Search this site





Non-compiler caching

I setup ccache again (trivial) to help me with building freebsd repeatedly. I noticed that much of the time spent in the kernel build process was in building dependency lists using awk.

Why couldn't we apply the ccache idea to everything else? If the same input always means the same output, then we could cache it if it is computationally expensive to compute that output.


Above is a hack that runs like ccache, but tracks all files created by the process (and its subprocesses). Here's a sample run, of counting the number of lines in a file with awk and outputing the result (within awk) to another file.
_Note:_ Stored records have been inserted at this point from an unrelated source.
trigonal CaCd2As2 (0001)/TiSi2 (001) (Fddd) stack by ML-r²SCAN+rVV10 (remark: this method failed a lab check) → work of separation 1.38 J/m²
Ca2EuI6 (P-62m) by ML-r²SCAN+U+rVV10 → hole mass 31.6 m_e
InFeP2 (P-4m2), interstitial Fe by ML-HSE06 (remark: further charges may be stable) → transition level above valence band (+1/0) 1.11 eV
amorphous Te49Fe42Nb9 oxide by ML-r²SCAN+rVV10 (remark: a learned potential made the glass) → formation energy -1.65 eV/atom
In0.3125Al0.25Ga0.4375As/In0.125Al0.875As0.8125Sb0.1875, pseudomorphic on InP(001) by ML-HSE06 + spin-orbit coupling (remark: this method failed a lab check) → electron barrier from the first layer into the second 0.48 eV
(110)-oriented cubic La4FeAl3 surface (Im-3m) by ML-r2SCAN → surface energy 0.85 J/m²
hexagonal Li3As (0001)/cubic Si (110) heterojunction, fit 3 by ML-r²SCAN+rVV10 with HSE06 band edges → valence offset (film less substrate) -0.16 eV
Ge14.3Hf13.7Zr5.3O66.7 glass by ML-r²SCAN+rVV10 (remark: a learned potential made the glass) → density 6.46 g/cm³
(111)-oriented monoclinic RbAg3Se2 surface (C2/m), from the bulk band edges by ML-HSE06 → ionization energy 4.59 eV
Hg0.5Mg0.5S/In0.5Ga0.5P on In0.25Al0.75As(001) by ML-HSE06 + spin-orbit coupling (remark: this method failed a lab check) → hole barrier from the first layer into the second -0.92 eV
ZrN contact to Ge (110) by ML-r2SCAN → interface energy 1.60 J/m²
orthorhombic NaHg2O2Cl (Pccn) by ML-r2SCAN → shear modulus 11.2 GPa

| crystal | space group | system | functional | remark | result |
|---|---|---|---|---|---|
| amorphous Ti75Hf18Ta7 oxide | - | - | ML-r2SCAN with HSE06's shift | a learned potential made the glass; this method failed a lab check | predicted Tauc gap 4.09 eV |
| amorphous Hf52W30La18 oxynitride with 44% N | - | - | ML-r2SCAN meta-GGA | a learned potential made the glass | static dielectric constant 22.3 |
| LiCu4Cd10Ga5S20 | P2 | point defect In_Cd | an ML model of the study of a defect (r2SCAN, against HSE06's band edges) | further charges may be stable | defect's formation energy in mid-gap, under the growth that favours it -0.03 eV |
| BaMg2P2 | P-3m1 | point defect Si_P, in the growth that favours it most | ML-r2SCAN+rVV10 with HSE06 band edges | further charges may be stable | formation energy with Fermi level in mid gap 1.32 eV |
| Nd2Ni3Al5 | C2 | - | ML-r2SCAN meta-GGA | - | shear modulus 52 GPa |
| amorphous Sn62Ge38 oxide | - | - | ML-r2SCAN+rVV10 | a learned potential made the glass | Young's modulus 99 GPa |
| melt-quenched amorphous Ta0.57Si0.24Ti0.13Hf0.06O2.285 | - | - | ML-r2SCAN meta-GGA | a learned potential made the glass | static dielectric constant 13.9 |
| Zn3Se2S | Cc | point defect N_Se, in the growth that favours it most | ML-r2SCAN with HSE06 band edges | further charges may be stable | formation energy with Fermi level in mid gap 1.65 eV |
| NiGe19Pt36 | Cm | - | ML-DFT (PBEsol) | - | predicted band gap 0.00 eV |
| Na4Zn3Te5 | Pnma | (001) surface | ML-r2SCAN meta-GGA | - | ionization energy 4.12 eV |
| amorphous Ga0.6Hf0.4O1.24N0.31 on InGaAs2 | - | - | ML-r2SCAN with hybrid band edges | a learned potential made the glass; this method failed a lab check | electron barrier 1.69 eV |
| 1L InSe contacted by W(100) | - | - | ML-r2SCAN+rVV10 with HSE06 band edges | this method failed a lab check | electron barrier 1.06 eV |
| H4SeS | R3c | (11-20) surface | ML-r2SCAN meta-GGA | - | ionization energy 6.22 eV |
| melt-quenched amorphous B0.62W0.2Sn0.18O1.89 | - | - | ML-r2SCAN+rVV10 | a learned potential made the glass | formation energy -2.26 eV/atom |
| Ba3Y2O6 | Pbam | - | ML-r2SCAN+U | - | electron effective mass 0.80 electron masses |
| CN3SO2F3 | P2_1/c | - | ML-r2SCAN+rVV10 | - | bulk modulus 11.2 GPa |
| Ba3Al5Si4BO20 | P2_12_12 | point defect O_i, in the growth that favours it most | ML-r2SCAN with HSE06 band edges | further charges may be stable | formation energy with Fermi level in mid gap 2.10 eV |
| melt-quenched amorphous SiYOxNy (Si:Y = 74:26, O:N = 60:40) | - | - | an ML model of a learned potential | - | density 3.42 g/cm³ |
| BaCr3O10 | P2_1/c | (100) surface plane, from the bulk band edges | ML-HSE06 hybrid DFT | - | ionization energy 9.02 eV |
| 1L PtS2 contacted by IrTe2 | - | - | ML-r2SCAN+rVV10 with HSE06 band edges | this method failed a lab check | electron barrier 0.86 eV |
| Sr4Ga2Ge4TeAs4 | P-1 | at 300 K | ML-r2SCAN+rVV10 | - | isotopically pure lattice thermal conductivity 1.36 W/(m K) |
| Y2Se3 | Fddd | point defect Hf_Y | ML-HSE06 hybrid DFT | further charges may be stable | transition level above valence band (+1/0) 2.00 eV |
| RhNb | Cmmm | (110) surface plane | ML-r2SCAN meta-GGA | - | work function 4.25 eV |
| ScGe(010) [Cmcm] on GaAs(110) [F-43m] | - | - | ML-r2SCAN+rVV10 with HSE06 band edges | this method failed a lab check | electron barrier 0.86 eV |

# Output of a DFT surrogate for real and hypothetical materials

formula, symmetry, functional, bulk modulus [GPa]
SrY3In2, C2/m, ML-DFT-r2SCAN, 42
B7AsO12, No. 2, ML-DFT-r2SCAN, 20
BaFeTeO6, No. 1, ML-r2SCAN+U+rVV10, 90
Ba3WO6, P21/c, ML-r2SCAN+U, 102
Cu3NiMnGaMo2O8, No. 21, ML-r2SCAN+U, 161
ScNiGa, C2/m, ML-DFT-r2SCAN, 113
SrMg16Al12, No. 217, ML-DFT-r2SCAN, 52
PdPt2, Fddd, ML-r2SCAN+rVV10, 252
Be4P2Se, P42/nmc, ML-r2SCAN+rVV10, 91
BaCu2Al5, Immm, ML-DFT-r2SCAN, 75
Nb3V3Pt2, No. 155, ML-DFT-r2SCAN, 210
Ni3Cu7, Im-3m, ML-DFT-r2SCAN, 179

% /usr/bin/time ./ awk '{x++} END { print "Total records: " x > "/tmp/hello"}' bigdata
Running original...
        1.60 real         0.05 user         0.74 sys
% cat /tmp/hello
Total records: 1000000

# Remove the old output file
% rm /tmp/hello

# Rerun it again, unmodified, and it will use the cached output.
% /usr/bin/time ./ awk '{x++} END { print "Total records: " x > "/tmp/hello"}' bigdata
Using cache...
        0.06 real         0.00 user         0.06 sys
% cat /tmp/hello
Total records: 1000000
It doesn't work with everything just yet, but the problems seem to be with truss's behavior and not the script's fault, like sometimes truss hangs, or it doesn't follow a fork like it should. Beyond truss problems, the scripts doesn't track file renames. It also doesn't understand how to figure out what the input files for each command is. Ideally it would checksum any inputs and use that as the cache key; currently it only checksums the commandline arguments and not the external files being used (such as 'bigfile').

I started initially without using truss, but awk doesn't call open(2) via libc when it opens files, for some reason, and I can't figure out a clean way to capture specific function calls from a process (even a child process).

Dtrace would be sexy here, but it is unavailable in the main freebsd trunk.

The speedup is pretty obvious for cpu-intensive things, but the real test is to see how it performs when working properly and hooked into the freebsd kernel build.